Tom Clark History

Tom Clark is an American editor, poet and biographer who was born in 1941. He originates in the Near West Side of Chicago where he was born and also where he grew up. He went to the University of Michigan and he received his first award, the Hopwood award for poetry. In 1968 he got married to Angelica Heinegg in New York City and after 2009 he lived in California. Some of his latest books of poetry include names such as the ‘Light and Shade: New and Selected Poems’ and ‘Threnody’, both published in 2006.

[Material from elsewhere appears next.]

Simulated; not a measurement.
{"formula": "Cs4Mn3SnBr12", "space_group": "Im-3m", "property": "relaxed structure and formation energy", "method": {"name": "r²SCAN+U+rVV10 (U = 1.7 eV on Mn)", "program": "dft", "known_error": "On oxides and halides with a U in our tests, it missed measured formation enthalpies by 0.03 eV per atom and volumes by 2% on average. Its competing phases and elements may have used any of our builds. Put on one zero, their energies agreed within 0.13 meV per atom in nine of ten, but about one magnetic run in fifty ended in another state."}, "notes": ["A learned potential took the relaxation's first steps, and DFT finished it. No distortion of lower symmetry was looked for, except any that an order of spins or orbitals brings, so the crystal may be unstable against one.", "The values with spin–orbit coupling rest on a further run, with no atom moved and the spins started along c. All the others leave it out.", "The hull is built from a list of measured and predicted phases of these elements, in the same method. Most of those were relaxed by a learned potential and then loosely by DFT, which in a few left the potential's cell as it was.", "The energies of the metals with a U, and of O₂, F₂ and Cl₂, each have a shift that is fitted to measured formation enthalpies.", "A label such as Br1 counts that element's sites, in the structure's order.", "The formation energy is relative to bcc Cs, Mn's fitted energy, grey Sn and solid Br₂.", "Our list of phases has no other structure of this formula, so none was compared.", "In our tests on five chlorides and bromides, the gap in r²SCAN with a U was up to 1.5 eV too narrow.", "r²SCAN+U+rVV10 can choose the wrong magnetic order, or give one to a crystal that really has none."], "values": {"formation_energy_eV_per_atom": -1.547, "energy_above_hull_meV_per_atom": 24, "band_gap_eV": 2.68, "density_g_per_cm3": 4.48, "volume_Å3_per_atom": 32.84, "magnetic_order": "antiferromagnetic", "kind_of_order_is_decided_in_this_method": true, "net_moment_μB_per_formula_unit": 0.0, "formation_energy_with_spin_orbit_eV_per_atom": -1.542, "band_gap_with_spin_orbit_eV": 2.65, "dimensions_of_bonding": 3, "is_polar": false, "nearest_neighbours_Å": {"Mn–Br": 2.61, "Sn–Br": 2.87, "Cs–Br": 3.87}, "neighbours": {"Cs": "12 Br at 3.87 Å [CsBr₁₂ cuboctahedron]", "Mn": "6 Br (2 at 2.61 and 4 at 2.74 Å) [MnBr₆ octahedron]", "Sn": "6 Br at 2.87 Å [SnBr₆ octahedron]", "Br1": "2 Mn at 2.74 Å (180° apart) and 4 Cs at 3.87 Å", "Br2": "1 Mn at 2.61 Å, 1 Sn at 2.87 Å (Mn–Br–Sn 180°) and 4 Cs at 3.87 Å"}, "lowest_mixture_of_other_formulas": [{"formula": "CsMnBr3", "space_group": "P6_3/mmc", "share_of_atoms": 0.75, "formation_energy_eV_per_atom": -1.643, "structure_is_from": "the Materials Project"}, {"formula": "CsSn2Br5", "space_group": "I4/mcm", "share_of_atoms": 0.171, "formation_energy_eV_per_atom": -1.18, "structure_is_from": "the Materials Project"}, {"formula": "Cs4SnBr6", "space_group": "R-3c", "share_of_atoms": 0.079, "formation_energy_eV_per_atom": -1.741, "structure_is_by_analogy": true}], "energy_above_that_mixture_meV_per_atom": 24}, "structure": {"cell": {"a": 10.952}, "sites": [["Cs", "8c", 0.25, 0.25, 0.25], ["Mn", "6b", 0, 0.5, 0.5], ["Sn", "2a", 0, 0, 0], ["Br", "12d", 0.25, 0, 0.5], ["Br", "12e", 0.262, 0, 0]], "relaxed_in": "r²SCAN+U+rVV10 (U = 1.7 eV on Mn)", "before_relaxation": {"source": "a calculated one from the Alexandria database", "space_group": "Im-3m", "cell": {"a": 11.108}, "sites": [["Cs", "8c", 0.25, 0.25, 0.25], ["Mn", "6b", 0, 0.5, 0.5], ["Sn", "2a", 0, 0, 0], ["Br", "12d", 0.25, 0, 0.5], ["Br", "12e", 0.2639, 0, 0]]}}, "notes_on_the_results": {"notes": ["Through its 6 Br, Mn shares corners with 4 Mn (Mn–Br–Mn 180°) and 2 Sn. Through its 6 Br, Sn shares corners with 6 Mn. That count leaves out Cs.", "Occupations of the d shells' natural orbitals, out of 1 for each spin, with U = 1.7 eV on Mn: Mn, majority 1.00 × 3, 0.99 × 2 and minority 0.11, 0.09, 0.03 × 2, 0.02.", "Whether the band gap is direct is left open, since the calculated cell, of 40 atoms, is nearly 8 copies of a smaller one, whose bands it folds together."]}, "run_times": {"relaxation_and_ground_state": ["The learned potential PET-OMat, first guess at the structure, which DFT may not use (20 atoms): 13 s on 4 vCPUs (AMD EPYC).", "r²SCAN+U+rVV10 single point, 4 runs (20 atoms, spin-polarised): from 28 s (3×3×3 k-mesh, light settings) to 38 s (3×3×3 k-mesh) on 4 vCPUs (Intel Xeon), summing to 2.1 min.", "r²SCAN+U+rVV10 single point, 3 runs (spin-polarised): from 13 s (20 atoms, 4×4×4 k-mesh) to 21 s (40 atoms, 32 k-points) on 16 vCPUs (Intel Xeon), summing to 53 s.", "r²SCAN+U+rVV10 relaxation (20 atoms, 3×3×3 k-mesh, spin-polarised, 5 steps): 7 s on 16 vCPUs (AMD EPYC).", "r²SCAN+U+rVV10 single point with band energies, 4 runs (40 atoms, spin-polarised): from 13 s (2×2×2 k-mesh, bands at 7 k-points) to 84 s (32 k-points, bands at 16 k-points) on 16 vCPUs, summing to 2.5 min.", "r²SCAN+U+rVV10+SOC single point with band energies (40 atoms, 2×2×2 k-mesh, bands at 7 k-points): 1.8 min on 16 vCPUs (Intel Xeon).", "Together these used 96 vCPU-minutes."]}}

The Tom Clark history as a poet began in 1963 when he started to work as a poetry editor for the Paris Review. He worked there for ten years and throughout his life he published various volumes of poetry with Black Sparrow Press. One of the most popular of these volumes was ‘Junkets on a Sad Planet: Scenes from the Life of John Keats’. At the same time he has written literary essays and reviews which have been published in important papers such as The New York Times, Los Angeles Times, London Review of Books, Times Literary Supplement or the San Francisco Chronicle. But his work has also been published in several other journals. If one is interested, they can find a collection of Tom Clark’s essays on contemporary poetry in ‘The Poetry Beat: Reviewing the Eighties’. Tom Clark has also been a teacher in the 1987-2008 period during which he taught Poetics at the New College of California.

Tom Clark is still active in his work and he still produces poetry and fiction as well as nonfiction. In 1991 he published the biography of one of his mentors in poetry, Charles Olson. Moreover he is also the author of biographies of other important American writers including names such as Ted Berrigan, Jack Kerouac, Edward Dorn and Robert Creely.